Lyon’s Schelin hungry for unique treble
“I’d say it’s definitely been my best-ever season, but I’ll only really be able to confirm that when we’ve played the last match and won the treble.”
The words are those of Lyon’s Swedish forward Lotta Schelin, talking exclusively to FIFA.com about an amazing season in which she has struck 38 goals in all competitions for the French club, her biggest haul since moving there in 2008.
As impressive as that figure is, when you are a member of a side that is sweeping all before them on both the domestic and European front, the hunger for more goals and more success is never truly sated. The winners this year of the French Cup and a second consecutive UEFA Champions League title, Patrice Lair’s charges now have their sights firmly fixed on their sixth championship win in a row, which would secure them a historic treble.
To achieve that, Lyon need to take a point from their trip to second-placed Juvisy on Saturday evening, an occasion that is sure to bring the French season to an exciting conclusion.
A fierce pace
“Juvisy are a very good side with some good players, and they’ve done brilliantly on a tight budget,” said the 28-year-old Sweden international.
The amateur outfit, which has six French titles to its name, deserve no shortage of praise for managing to keep pace with the mighty Lyon. Unbeaten all season, the first division leaders have scored a barely believable 116 goals in their 21 games to date and conceded a mere three.
Juve, as their challengers are also known, have been less prolific in front of goal, scoring 62 goals and letting in 18, but have been almost as hard to beat, losing just the once in the whole campaign, to Saint-Etienne. To win their first title since 2006, however, they must take maximum points in Saturday’s season-ending showdown.
“They’ve got individual match-winners like Gaetane Thiney, but they work really well as a team too,” said the easy-going Schelin, who has a lot of respect for Sandrine Mathivet’s side, which earned two valuable points in a 1-1 draw when the two sides met in Lyon last December (four points are awarded for a win in the French women’s league, two for a draw and one for a defeat).

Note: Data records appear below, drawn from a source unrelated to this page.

DFT results

## amorphous ternary oxide containing indium and zinc in a mole ratio of 2 to 1, O atom (of a hydroxyl; neighbours Zn at 2.06 Å (which has 4 O), In at 2.23 Å (6 O), In at 2.31 Å (6 O); H at 0.980 Å; 0.98 Å from the defect) at interstitial H (charge +1; as a hydroxyl; nearest metals In at 2.6 Å, Zn at 2.6 Å, In at 2.7 Å, In at 3.1 Å and In at 3.2 Å)
r²SCAN ΔSCF results
remark: a learned potential made the glass; includes a lasting rearrangement of the glass; without the cell's charged background, about 0.2 eV higher per unit of positive charge
core-level O 1s binding-energy shift (relative to its element's mean in the defect-free film): 1.42 eV

## slab model of the monoclinic ZrO<sub>2</sub> (011) surface (P21/c, free-standing, 7 cation layers), clean surface
r²SCAN+rVV10 results
remark: not checked against measurements; the k-mesh can miss a band edge
electron affinity (from the bulk band edge, face with the higher vacuum level): 2.54 eV
electron affinity (from the bulk band edge, face with the lower vacuum level): 2.14 eV

## InGaZnO<sub>4</sub> in the amorphous phase, O atom (bonded to 1 In, 2 Ga and 1 Zn; 2.58 Å from the defect) at an O vacancy holding one H (charge +1; as H on metal; the missing O was bonded to 2 In and 1 Ga; nearest metals Ga at 1.8 Å, In at 2.2 Å, In at 3.0 Å, Ga at 3.7 Å and Ga at 3.7 Å)
LAK on r²SCAN geometries results
remark: such values missed their lab check; a learned potential made the glass; the sign means little, as η is near 1
quadrupole coupling C_Q of ¹⁷O: -3.63 MHz

## (101)-oriented α-cristobalite SiO<sub>2</sub> with a single-silanol surface concentration of 4.9 × 10¹⁴ cm⁻², O atom (in C4H10AlO4; bonded to C and Al; accepting an H bond from O) of the adsorbed product of the step O-AlMe(OiPr)* + O3 → O-Al(OiPr)(CH2-OOOH)* (earlier: AlMe2(OiPr) monomer binds at O-H and loses Me as CH4), 0.61 nm⁻² coverage
r²SCAN ΔSCF on r²SCAN+rVV10 geometries results
remark: its lab check passed, but had no case like this; the product may have lower forms
core-level O 1s binding energy (from the vacuum level of the adsorbate-free surface, calibrated to one measured line): 536.91 eV
core-level O 1s binding-energy shift (relative to the substrate's own line): -1.06 eV
initial-state part of the O 1s shift (relative to the substrate's own line): -0.83 eV
final-state (screening) part of the O 1s shift (relative to the substrate's own line): -0.23 eV

## CH<sub>3</sub>NC(ads) → CH<sub>2</sub>NC(ads) + H(ads) on the Cu(111) surface
rev-vdW-DF2 results
remark: this method missed its lab check
activation barrier from the adsorbed reactant: 1.46 eV

## 2H-WS<sub>2</sub> (P63/mmc) substitutionally doped with niobium to 3.7×10²⁰ cm⁻³ (2% of the tungsten sites), layered bulk, periodic dopants (q = 0), undoped r2SCAN+rVV10 cell, w/o SOC
r²SCAN on r²SCAN+rVV10 geometries results
remark: not checked against measurements
shift of the valence band edge on doping (aligned at the host's cores): 0.044 eV
spectral weight kept by the valence band edge: 98 %
share of the valence band edge on Nb: 2.3 %
shift of the conduction band edge on doping (aligned at the host's cores): 0.019 eV
spectral weight kept by the conduction band edge: 99 %
share of the conduction band edge on Nb: 0.5 %

## wurtzite AlN with La on 25% of the cation sites, with the dopants confined to every second basal plane, stress-free, Al36La12N48 cell
r²SCAN results
remark: the same calculation in r2SCAN+rVV10 missed its lab check
electromechanical coupling kt²: 1.1 %

## dissociation step *CCHCHCC → *CHCC + *CHC on the (110) facet of Mo
harmonic transition-state theory on r²SCAN+rVV10//rev-vdW-DF2 results
remark: the same calculation in rev-vdW-DF2 missed its lab check on barriers
log10 of the forward rate constant in s⁻¹ (200 °C): 3.1
log10 of the forward rate constant in s⁻¹ (300 °C): 4.9
log10 of the forward rate constant in s⁻¹ (400 °C): 6.1
log10 of the backward rate constant in s⁻¹ (300 °C, per site at unit coverages): 0.1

Calculated properties

Within HSE06, HfSc3Zn2Al6 (R3m, no. 160) (remark: doubtful: it includes the strain energy of another functional's geometry) is found to have an energy of mixing from Sc2ZnAl3 and Hf2ZnAl3 in the R-3m structure of 12.69 meV/atom.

Computed values

transition-state theory on rev-vdW-DF2//r²SCAN+rVV10 gives the reaction AlMe3 → AlC2H6* + CH3* (AlMe3 = trimethylaluminium) on amorphous SiO$_{2}$ with 4.1 OH per 100 Å² of surface (surface cell area 1.45 nm², p = 10 Pa) (remark: this method missed its lab check on sticking probabilities; one patch of a glass that a learned potential made; the slab has a lower form; with estimated vibrations) a log10 of the net rate per site in s⁻¹, ignoring competing reactions (150 °C) of -22.3, a log10 of the net rate per site in s⁻¹, ignoring competing reactions (250 °C) of -18.2, a log10 of the net rate per site in s⁻¹, ignoring competing reactions (350 °C) of -15.5 and a log10 of the net rate per site in s⁻¹, ignoring competing reactions (450 °C) of -13.4. LAK on r²SCAN geometries predicts that an In atom (bonded to 5 O and 1 H; to 6 O without the defect; 1.89 Å from the defect) at an O vacancy holding two H (charge +2; as one H on metal and a hydroxyl; the missing O was bonded to 1 In and 3 Zn; nearest metals Zn at 1.8 Å, In at 2.0 Å, Zn at 2.4 Å, Zn at 2.4 Å and In at 3.6 Å) in In-Ga-Zn oxide (amorphous, 5:1:6 metal atomic ratio) (remark: such values missed their lab check, which had only other elements; a learned potential made the glass; includes a lasting rearrangement of the glass) has a quadrupole coupling C_Q of ¹¹⁵In of 103 MHz. optB88-vdW//rev-vdW-DF2 gives the reaction TiCl4* + SiH3* → TiCl3* + SiH3Cl* on Si-terminated C49-TiSi2(021) (axes a < c < b) (remark: the same calculation in rev-vdW-DF2 missed its lab check; a lower minimum lies just before the saddle; DFT didn't follow the whole path) an activation barrier from the separately adsorbed reactants of 0.86 eV. r²SCAN gives an O atom (bonded to 2 In and 1 Ga; 3.82 Å from the defect) at interstitial H (charge -1; as a hydroxyl; nearest metals Zn at 2.3 Å, Zn at 2.6 Å, In at 2.9 Å, In at 3.0 Å and In at 3.3 Å) in low-density amorphous structure of InGaZnO$_{4}$ at 5.24 grams per cubic centimetre (remark: not checked against measurements; a learned potential made the glass; metals trap two of the electrons, and in HSE06 such forms are almost never as stable as charge +1; without the cell's charged background, about 0.2 eV higher per unit of positive charge; with the core hole its sign may differ) an initial-state O 1s binding-energy shift (relative to its element's mean in the defect-free film) of -0.61 eV and an initial-state O 1s binding-energy shift (relative to the same atom without the defect) of 0.07 eV.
DFT results

Cl6 K1 Re1 Tl1 (P-31c, no. 163) | r2SCAN+rVV10 shifted to the HSE06 gap | refractive index at long wavelengths: 1.88 | electronic permittivity: 3.55 | refractive index at 589 nm: 1.96 | birefringence at long wavelengths: 0.017 | birefringence at 589 nm: 0.009 | Abbe number: 14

“I thought we were the better side in that game,” explained the Swedish hotshot. “People who watched the game thought we’d go on to win it, but Juvisy scored from the spot and then defended well. We still managed to equalise all the same and we could have scored again, though they did their job really well. That shows the quality they’ve got.”
Keep the good times coming
The season’s exciting denouement recalls the end of the French men’s title race just a fortnight ago, when unfashionable Montpellier pipped big-spenders Paris Saint-Germain to the post on the final day. Nevertheless, the Swede is confident that the big guns will win out this time around: “We’ve secured two important cups already, and that’s fantastic, but we need to win the league title too.”
Lyon President Jean-Michel Aulas is even pushing the girls to achieve more, challenging them to beat the record seven straight championships won by their all-powerful male counterparts in the last decade.
“It’s not always easy for us to have that obligation to keep on winning and winning all the time,” said Schelin, a compatriot of Kim Kallstrom’s, who had a hand in two of those seven title triumphs. “It’s tough, but we have a coach who’s there to do that, who keeps pushing us on.”
While Lyon’s ambition is a key ingredient in their success, Schelin also believes that the competition they face on the home front is not as strong as it could be: “I come from Sweden and things are a lot tighter there. It would be great obviously if the same were true in France. There are some very good players in both countries, but the big difference to my mind is that the teams down at the bottom of the table here perhaps don’t do enough training.”
“In getting into a position to win the title on the final day, Juvisy have shown that you can achieve big things even when you’ve got a lot less resources than we have,” added the ambitious Swede, having the final word. “Clubs in Sweden don’t have so much money but they work hard, especially on fitness and stamina. It’s all about having the right attitude and being professional. It’s not just a question of size.”